3:30, Fri 17 Nov, WeH 4623
Michael Kearns
AT&T Bell Laboratories
We analyze the performance of top-down algorithms for decision tree
learning, such as those employed by the widely used C4.5 and CART
software packages. Our main result is a proof that such algorithms are
*boosting* algorithms. By this we mean that if the functions used to
label the internal nodes of the decision tree can weakly approximate
the unknown target function, then the top-down algorithms we study
will amplify this weak advantage to build a tree achieving any desired
level of accuracy. The bounds we obtain for this amplification show an
interesting dependence on the *splitting criterion* function used by
the top-down algorithm.
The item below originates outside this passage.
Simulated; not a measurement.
{"film": "WSi2", "face": "tetragonal WSi₂(112)", "precursor": "WBr5", "co_reactants": ["SiH4", "H2"], "about": "A calculated cycle of thermal atomic layer deposition (ALD), in growth on one face of the film itself, so it says nothing of nucleation on another material. Its values are calculated, and use a measurement only where they say so. The precursor and the process may never have been tried, and volatility wasn't calculated. * marks an adsorbed species, (g) a gas and (s) a solid. Formulas show which atoms are joined, and no multiple bonds.", "caveat": "In rev-vdW-DF2's tests of this slab with Cl, CO and an adatom, a finer k-mesh than the energies' moved an energy of adsorption by up to 0.005 eV (0.3%), a wider cell (where the site was the same) by 0.04 eV (2.4%), and more held layers by 0.09 eV (5.5%), where the percentages are of those energies' mean size. Its outer atoms shift off their symmetric places, in patterns that lie within 0.02 eV a cell of one another. The film is taken to be this form of the crystal, though it may grow in another, or be amorphous.", "series": ["Thermal ALD on tetragonal WSi₂(112) with SiH4 and then H2, in which the metal's precursor changes", "Thermal ALD on tetragonal WSi₂(112) from WBr5, in which the co-reactant changes", "Thermal ALD from WBr5 and SiH4 and then H2, in which the film or its face changes"], "conditions": "WBr5 at 10 Pa for 2 s, then SiH4 at 100 Pa for 10 s, then H2 at 100 Pa for 10 s, each followed by 5 s in vacuum.", "method": {"slab": "The slab was cut from the crystal at rev-vdW-DF2's lattice (a = 3.226, c = 7.858 Å), and is 8.4 Å thick, with its lowest 57% of atoms held and Si outermost. In rev-vdW-DF2 it had the lowest surface energy of 19 endings of 9 low-index faces that aren't polar, each in its smallest cell, at chemical potentials midway between those of the film's equilibria with its two neighbouring solids.", "dft": "Plane-wave PAW DFT in our DFT code. Each adsorbed fragment and each step was calculated alone on a slab about 11 to 14 Å wide. Learned potentials proposed poses and paths, and rev-vdW-DF2 gave the structures and the adsorbates' harmonic vibrations. r²SCAN+rVV10, optB88-vdW and RPBE are single points on those. optB88-vdW is close kin to rev-vdW-DF2, so their agreement shows little. RPBE has no dispersion, and can leave a molecule unbound on those structures, which acts as a false barrier to its landing, so its kinetics means little for bulky precursors.", "network": "The steps were listed by rule: the loss of each ligand, the scissions of small fragments, chosen transfers of H and of ligands, and the ways to volatile products. A step outside that list may be faster. A metal complex or silane that any of our cycles doses is taken only in the pose in which it lands, even where a step makes it on the face. Some have a form that is lower by 0.2 to about 2 eV, so such a step can be far too slow.", "rates": "Harmonic transition-state theory, on the adsorbates' own modes less a saddle's lowest, with those under 50 cm⁻¹ raised to that, and ideal gases with their full entropy. There's no tunnelling, and equivalent paths count once. Diffusion and a molecule's landing in its adsorbed state are assumed to have no barrier. An atom joins or leaves a solid, with no barrier, as a bare adatom. On a flat face a lone one usually lies well above the solid, so the last ligand may leave more easily at a real step or island. A metal atom can also do so with one of the face's O, as at a kink, and in a further run with one halogen. Either can give etching, which may or may not be real. Where DFT's layers of a compound film's own elements, or of Al or Zn, gather into islands, atoms also pass straight between those and the solids, which can speed etching as well as growth, though a step's values are a lone adatom's. Other atoms first have to leave theirs.", "simulation": "Our own mean-field rate equations, with 15 sites a nm² and nothing fitted to measurements, ran from the clean face until the cycles repeated, or for 20 to 100 cycles. A longer run, or shorter time steps, can change an outcome, even one that isn't marked as still changing. By-products never return, one with a metal, Si or B but no C or H leaves no faster than its vapour pressure in that functional allows (where it isn't also a reactant, and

More precisely, if the functions used to label
the internal nodes have error 1/2 - gamma as approximations to the
target function (for constant gamma > 0), then for the splitting
criterion used by CART, trees of size exponential in 1/epsilon suffice
to drive the error below epsilon; for the splitting criterion used by
C4.5, trees of size superpolynomial but subexponential in 1/epsilon
suffice; but for a new splitting criterion suggested by our analysis,
trees of size polynomial in 1/epsilon suffice. The differing bounds
have a natural explanation in terms of concavity properties of the
splitting criterion.
The primary contribution of this work is in proving that some popular
and empirically successful heuristics that are based on first principles
meet the criteria of an independently motivated theoretical model.
Joint work with Yishay Mansour of Tel Aviv University.